Size-controllable porous flower-like NiCo2O4 fabricated via sodium tartrate assisted hydrothermal synthesis for lightweight electromagnetic absorber

Although the performance of NiCo2O4-based absorbers with multiple components has made great progress, the property of pure NiCo2O4 is still far from the requirements of high-performance electromagnetic wave absorbers. It is recognized that morphology control is an effective strategy to improve electromagnetic absorbing capacity of absorbers. Herein, this work reported the fabrication of porous flower-like pure NiCo2O4 via simple hydrothermal reaction with the assistant of sodium tartarate in where tartaric acid served as a structure-directing agent.
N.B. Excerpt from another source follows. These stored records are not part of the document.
Relaxed structures: Zr2VAl3

A uniaxial stress strained Zr2VAl3 along [0001]. Positive strain is tensile. Indices refer to the conventional cell of the ordered crystal (R-3m). On the cubic axes of the simpler crystal in which Al and V aren't told apart, [0001] is of the type <111>. The atoms and the rest of the lattice relaxed, so that the only stress is the imposed one.

Zr2VAl3 (R-3m), spin-polarized, relaxed in r2SCAN:
{"group": "R-3m", "cell": {"a": 5.309, "c": 13.06}, "sites": [["Al", "9d", 0, 0.5, 0.5], ["V", "3a", 0, 0, 0], ["Zr", "6c", 0, 0, 0.3724]]}

Zr2VAl3 (R-3m), spin-polarized, relaxed in PBEsol:
{"group": "R-3m", "cell": {"a": 5.279, "c": 12.869}, "sites": [["Al", "9d", 0, 0.5, 0.5], ["V", "3a", 0, 0, 0], ["Zr", "6c", 0, 0, 0.3713]]}

Zr2VAl3 (R-3m), spin-polarized, relaxed in HSE06:
{"group": "R-3m", "cell": {"a": 5.315, "c": 13.125}, "sites": [["Al", "9d", 0, 0.5, 0.5], ["V", "3a", 0, 0, 0], ["Zr", "6c", 0, 0, 0.3736]]}

Zr2VAl3 (R-3m), spin-polarized, relaxed in HSE12s (doubtful):
{"group": "R-3m", "cell": {"a": 5.326, "c": 13.194}, "sites": [["Al", "9d", 0, 0.5, 0.5], ["V", "3a", 0, 0, 0], ["Zr", "6c", 0, 0, 0.3736]]}

Zr2VAl3 (R-3m), -2.4% uniaxial strain along [0001], spin-polarized, relaxed in r2SCAN:
{"group": "R-3m", "cell": {"a": 5.338, "c": 12.747}, "sites": [["Al", "9d", 0, 0.5, 0.5], ["V", "3a", 0, 0, 0], ["Zr", "6c", 0, 0, 0.3723]]}

Zr2VAl3 (R-3m), -2.4% uniaxial strain along [0001], spin-polarized, relaxed in PBEsol:
{"group": "R-3m", "cell": {"a": 5.313, "c": 12.56}, "sites": [["Al", "9d", 0, 0.5, 0.5], ["V", "3a", 0, 0, 0], ["Zr", "6c", 0, 0, 0.3717]]}

Zr2VAl3 (R-3m), -2.4% uniaxial strain along [0001], spin-polarized, relaxed in HSE06 (doubtful):
{"group": "R-3m", "cell": {"a": 5.342, "c": 12.809}, "sites": [["Al", "9d", 0, 0.5, 0.5], ["V", "3a", 0, 0, 0], ["Zr", "6c", 0, 0, 0.3734]]}

Zr2VAl3 (R-3m), -2.4% uniaxial strain along [0001], spin-polarized, relaxed in HSE12s (doubtful):
{"group": "R-3m", "cell": {"a": 5.353, "c": 12.874}, "sites": [["Al", "9d", 0, 0.5, 0.5], ["V", "3a", 0, 0, 0], ["Zr", "6c", 0, 0, 0.3734]]}

Zr2VAl3 (R-3m), -1.2% uniaxial strain along [0001], spin-polarized, relaxed in r2SCAN:
{"group": "R-3m", "cell": {"a": 5.323, "c": 12.903}, "sites": [["Al", "9d", 0, 0.5, 0.5], ["V", "3a", 0, 0, 0], ["Zr", "6c", 0, 0, 0.3723]]}

Zr2VAl3 (R-3m), -1.2% uniaxial strain along [0001], spin-polarized, relaxed in PBEsol:
{"group": "R-3m", "cell": {"a": 5.295, "c": 12.714}, "sites": [["Al", "9d", 0, 0.5, 0.5], ["V", "3a", 0, 0, 0], ["Zr", "6c", 0, 0, 0.3715]]}

Zr2VAl3 (R-3m), -1.2% uniaxial strain along [0001], spin-polarized, relaxed in HSE06 (doubtful):
{"group": "R-3m", "cell": {"a": 5.328, "c": 12.966}, "sites": [["Al", "9d", 0, 0.5, 0.5], ["V", "3a", 0, 0, 0], ["Zr", "6c", 0, 0, 0.3735]]}

Zr2VAl3 (R-3m), -1.2% uniaxial strain along [0001], spin-polarized, relaxed in HSE12s (doubtful):
{"group": "R-3m", "cell": {"a": 5.339, "c": 13.032}, "sites": [["Al", "9d", 0, 0.5, 0.5], ["V", "3a", 0, 0, 0], ["Zr", "6c", 0, 0, 0.3735]]}

Zr2VAl3 (R-3m), +1.2% uniaxial strain along [0001], spin-polarized, relaxed in r2SCAN:
{"group": "R-3m", "cell": {"a": 5.296, "c": 13.217}, "sites": [["Al", "9d", 0, 0.5, 0.5], ["V", "3a", 0, 0, 0], ["Zr", "6c", 0, 0, 0.3724]]}

Zr2VAl3 (R-3m), +1.2% uniaxial strain along [0001], spin-polarized, relaxed in PBEsol:
{"group": "R-3m", "cell": {"a": 5.263, "c": 13.023}, "sites": [["Al", "9d", 0, 0.5, 0.5], ["V", "3a", 0, 0, 0], ["Zr", "6c", 0, 0, 0.3711]]}

Zr2VAl3 (R-3m), +1.2% uniaxial strain along [0001], spin-polarized, relaxed in HSE06:
{"group": "R-3m", "cell": {"a": 5.303, "c": 13.281}, "sites": [["Al", "9d", 0, 0.5, 0.5], ["V", "3a", 0, 0, 0], ["Zr", "6c", 0, 0, 0.3737]]}

Zr2VAl3 (R-3m), +1.2% uniaxial strain along [0001], spin-polarized, relaxed in HSE12s:
{"group": "R-3m", "cell": {"a": 5.313, "c": 13.349}, "sites": [["Al", "9d", 0, 0.5, 0.5], ["V", "3a", 0, 0, 0], ["Zr", "6c", 0, 0, 0.3737]]}

Zr2VAl3 (R-3m), +2.4% uniaxial strain along [0001], spin-polarized, relaxed in r2SCAN:
{"group": "R-3m", "cell": {"a": 5.284, "c": 13.374}, "sites": [["Al", "9d", 0, 0.5, 0.5], ["V", "3a", 0, 0, 0], ["Zr", "6c", 0, 0, 0.3726]]}

Zr2VAl3 (R-3m), +2.4% uniaxial strain along [0001], spin-polarized, relaxed in PBEsol:
{"group": "R-3m", "cell": {"a": 5.248, "c": 13.178}, "sites": [["Al", "9d", 0, 0.5, 0.5], ["V", "3a", 0, 0, 0], ["Zr", "6c", 0, 0, 0.371]]}

Zr2VAl3 (R-3m), +2.4% uniaxial strain along [0001], spin-polarized, relaxed in HSE06:
{"group": "R-3m", "cell": {"a": 5.29, "c": 13.439}, "sites": [["Al", "9d", 0, 0.5, 0.5], ["V", "3a", 0, 0, 0], ["Zr", "6c", 0, 0, 0.3738]]}

Zr2VAl3 (R-3m), +2.4% uniaxial strain along [0001], spin-polarized, relaxed in HSE12s:
{"group": "R-3m", "cell": {"a": 5.301, "c": 13.507}, "sites": [["Al", "9d", 0, 0.5, 0.5], ["V", "3a", 0, 0, 0], ["Zr", "6c", 0, 0, 0.3738]]}

Zr2VAl3 (R-3m), +2.4% uniaxial strain along [0001], other dimensions held, spin-polarized, relaxed in r2SCAN:
{"group": "R-3m", "cell": {"a": 5.309, "c": 13.374}, "sites": [["Al", "9d", 0, 0.5, 0.5], ["V", "3a", 0, 0, 0], ["Zr", "6c", 0, 0, 0.3725]]}

Zr2VAl3 (R-3m), +2.4% uniaxial strain along [0001], other dimensions held, spin-polarized, relaxed in PBEsol:
{"group": "R-3m", "cell": {"a": 5.279, "c": 13.178}, "sites": [["Al", "9d", 0, 0.5, 0.5], ["V", "3a", 0, 0, 0], ["Zr", "6c", 0, 0, 0.371]]}

Zr2VAl3 (R-3m), +2.4% uniaxial strain along [0001], other dimensions held, spin-polarized, relaxed in HSE06:
{"group": "R-3m", "cell": {"a": 5.315, "c": 13.439}, "sites": [["Al", "9d", 0, 0.5, 0.5], ["V", "3a", 0, 0, 0], ["Zr", "6c", 0, 0, 0.3737]]}

Zr2VAl3 (R-3m), +2.4% uniaxial strain along [0001], other dimensions held, spin-polarized, relaxed in HSE12s:
{"group": "R-3m", "cell": {"a": 5.327, "c": 13.507}, "sites": [["Al", "9d", 0, 0.5, 0.5], ["V", "3a", 0, 0, 0], ["Zr", "6c", 0, 0, 0.3737]]}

It was demonstrated that size distribution and electromagnetic absorbing capacity of the obtained NiCo2O4 could be modulated easily by controlling addition of sodium tartrate. It was verified that dipole polarization originated from lattice defect and oxygen vacancy as well as interfacial polarization ascribing to adjacent and interconnected flakes are responsible for the excellent electromagnetic absorbing performance. The obtained porous flower-like NiCo2O4 exhibited broad absorption bandwidth at thin thickness as well as proper dissipation ability. This work offers a new strategy to fabricate size-controllable porous flower-like NiCo2O4 electromagnetic absorber. It is believed the obtained NiCo2O4 will be a promising candidate as a lightweight electromagnetic absorbing material.